Facilitating sponsor requests: a relational database model for project and effort reporting.
Department research administrators (DA) coordinate communication between principal investigators requesting extramural funding and the funding agencies that provide it. When a sponsor decides to fund an investigator-initiated application, the principal investigator is asked to address issues such as (a) current and pending support for the investigators, (b) the institution's review and approval processes for sponsored research, and (c) the ability of the researchers identified in the application to complete the research program, given their other commitments. Sponsor requests are typically forwarded to the DA, who has the responsibility for compiling the information and obtaining institutional endorsement before submitting it to the sponsor.
Sponsor requests can overwhelm even experienced DAs. To facilitate sponsor requests, data must often be compiled from multi-project research programs and individual research projects that are administered in outside departments. Institutional information systems often do not serve the needs of department-level administrators, and many can neither anticipate renewals or extensions of active projects, nor record changes in effort commitments by investigators. Due to the shared responsibility between institutions and departments for ensuring compliance, DAs may not have all of the information to address sponsor concerns. Landen and McCallister (2002) reinforce the DA's share in research compliance, thus reinforcing the need for a department-based database system. "Compliance, both financial and non-financial, is the growth industry in research administration, with the responsibility for compliance being integrated into the jobs of central and departmental administrators." (p. 18)

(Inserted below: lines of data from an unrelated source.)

Ag6Re2O8TeSe (space group P21) by HSEsol → theoretical lowest direct bandgap 2.09 eV, theoretical E$_g$ (with SOC) 1.89 eV, density ρ 6.42 g/cm3, energy relative to competing phases 76 meV/atom
Ge2 In2 S5 (space group Pna2$_1$) by HSE06 → theoretical lowest direct bandgap 2.52 eV, theoretical E$_g$ (with SOC) 2.52 eV
thallium beryllium chloride Tl$_3$BeCl$_5$ (space group I4/mcm) by HSE06 → theoretical lowest direct bandgap 4.52 eV, theoretical E$_g$ (with SOC) 4.17 eV
perovskite lanthanum rhodate by HSE06 → theoretical lowest direct bandgap 2.13 eV; vs expt.: band gap = 1.35 eV
Os2AsP3 (space group Pm) by r2SCAN+rVV10 → theoretical lowest direct bandgap 1.17 eV
potassium erbium sulfide KErS$_2$ (space group R$\bar{3}$m) by HSE06 (remark: 4f levels left out) → theoretical lowest direct bandgap 4.13 eV
ZrGeO3 (space group P21/c) by r²SCAN → theoretical lowest direct bandgap 2.81 eV
barium lutetium hafnium sulfide BaLu$_2$Hf$_4$S$_{12}$ (space group P$\bar{1}$) by r2SCAN+rVV10 → theoretical lowest direct bandgap 2.33 eV
BaAl2As2 (space group P21/c) by LDA → theoretical lowest direct bandgap 1.14 eV
SrSnSi5N8 (space group Pmn21) by HSE06 → theoretical lowest direct bandgap 3.51 eV, density ρ 4.18 g/cm3
delafossite silver aluminate (space group R$\bar{3}$m) by HSE06 → theoretical lowest direct bandgap 4.16 eV
mercury cadmium titanium oxide HgCdTi$_2$O$_6$ (space group R3) by HSE06 → theoretical lowest direct bandgap 3.67 eV, density ρ 6.97 g/cm3, energy relative to competing phases 34 meV/atom
yttrium bismuth oxide YBi$_3$O$_6$ (space group R3c) by HSE06 → theoretical lowest direct bandgap 3.63 eV
TlNbO3 (space group P4mm) by HSE06 → theoretical lowest direct bandgap 3.41 eV
half-Heusler YAuSn by HSE06 → theoretical lowest direct bandgap 1.45 eV, theoretical E$_g$ (with SOC) 0.00 eV
Ge3SiO8 (space group P3121) by HSE06 → theoretical lowest direct bandgap 5.88 eV
H1 Na1 O9 S1 Se1 Sr2 (space group P3$_1$21) by HSE06 → theoretical lowest direct bandgap 5.29 eV
AgSbO$_3$ (silver antimonate) (space group F$\bar{4}$3m) by HSE06 → theoretical lowest direct bandgap 1.99 eV, theoretical E$_g$ (with SOC) 1.87 eV; vs expt.: AgSbO3 (Fd-3m): band gap = 2.3 eV (powder, spectroscopic ellipsometry); AgSbO3 (phase not stated): band gap = 2.58 eV
Cu1 Hf3 N3 Se2 (space group R$\bar{3}$m) by HSE06 → theoretical lowest direct bandgap 2.02 eV
GaTaO$_4$ (gallium tantalate) (space group C2/m) by HSE06 → theoretical lowest direct bandgap 6.12 eV
Ca1 O13 Si3 Y4 (space group P$\bar{3}$) by HSE06 → theoretical lowest direct bandgap 6.50 eV
V$_2$O$_5$ (vanadium(V) oxide) (space group C2/m) by HSE06 → theoretical lowest direct bandgap 3.74 eV, density ρ 3.12 g/cm3, energy relative to competing phases 5 meV/atom; vs expt.: V2O5 (Pmmn): smallest direct gap = 2.3 eV (powder, diffuse reflectance), density = 3.36 g/cm³ (293 K)
B1 Ca1 O4 Y1 (space group Pnma) by HSE06 → theoretical lowest direct bandgap 6.06 eV
silver aluminum iodide AgAlI$_4$ (space group Pnma) by HSE06 → theoretical lowest direct bandgap 3.77 eV
Nb1 O8 Sc1 Si2 (space group I$\bar{4}$m2) by HSE06 → theoretical lowest direct bandgap 4.69 eV, theoretical E$_g$ (with SOC) 4.49 eV
B2 strontium oxide by HSE06 → theoretical lowest direct bandgap 4.39 eV; vs expt.: SrO (NaCl type, Fm-3m): smallest direct gap = 5.79 eV (single crystal, 2 K, direct gap at X point)
Sr2FeCrO5 (space group Pmc21) by r2SCAN+U → theoretical lowest direct bandgap 1.64 eV
SnTe (tin(II) telluride) (space group Pnma) by HSE06 → theoretical lowest direct bandgap 0.70 eV, theoretical E$_g$ (with SOC) 0.18 eV; vs expt.: SnTe (Fm-3m): band gap = 0.3 eV (0 K); SnTe (NaCl type, Fm-3m): band gap = 0.18 eV (at L)
strontium aluminum nitride Sr$_3$Al$_2$N$_4$ (space group Pnna) by HSE06 → theoretical lowest direct bandgap 3.12 eV, theoretical E$_g$ (with SOC) 3.06 eV
Be2 Cu1 Hg2 In1 Te6 (space group C2) by HSE06 → theoretical lowest direct bandgap 1.50 eV
iridium zinc germanide Ir$_2$ZnGe$_2$ (space group P$\bar{4}$c2) by r²SCAN → theoretical lowest direct bandgap 0.37 eV
Ca1 Cs4 Na3 Sb1 Te3 (space group C2/m) by HSE06+D3 → theoretical lowest direct bandgap 2.32 eV, theoretical E$_g$ (with SOC) 2.19 eV, density ρ 4.17 g/cm3, energy relative to competing phases 15 meV/atom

Computed values

orthorhombic ReCu3As2Se2 (Cmm2) by r2SCAN → shear modulus 27 GPa, modulus of elasticity 68 GPa
orthorhombic AgAl2F7 (Imma) by r2SCAN → volume per atom 12.2 Å³ per atom
triclinic Ca12Te4O25 (P1) by HSE06 → theoretical band-gap energy 4.45 eV
rhombohedral Sr3Mn2O8 (R-3m) by r2SCAN → volume per atom 13.7 Å³ per atom
orthorhombic Hf3Ir4Si4 (Immm) by LDA → shear modulus 112 GPa, modulus of elasticity 290 GPa
rhombohedral Li14Ir5B10C10 (R-3m) by r2SCAN+D4 (remark: the magnetic order is undecided) → net spin moment 0.00 Bohr magnetons per atom
(011) orthorhombic In2SbAs surface (P212121) by r2SCAN+rVV10 → γ_surf 0.58 J/m2
tetragonal KGaGe (P4/nmm) by r2SCAN+rVV10 → calculated density 4.00 g cm⁻³, energy relative to the most stable decomposition products 57 meV atom⁻¹, E_coh 2.90 eV atom⁻¹, DOS(E_F) 0.17 per eV per atom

Baker and Wohlpart (1998) summarized information from a survey of college and university chief research officers conducted in July 1996 and concluded that "Overall, the most popular grant management systems are manual records and files and modified computer database systems, with over half of the responding institutions indicating these types of systems." (p. 38) They further concluded that of 30 survey respondents from public and private R1 research institutions (those that offer the full range of baccalaureate programs, award 50 or more doctoral degrees annually, and receive $40 million or more in federal support), "the most popular grant management system used by R1 institutions is a homegrown computer database, with 60 percent of the 30 respondents." As these homegrown systems have likely been designed for their respective central research offices, one could infer that the institutional reports provided to the DA would be inadequate for addressing sponsor requests.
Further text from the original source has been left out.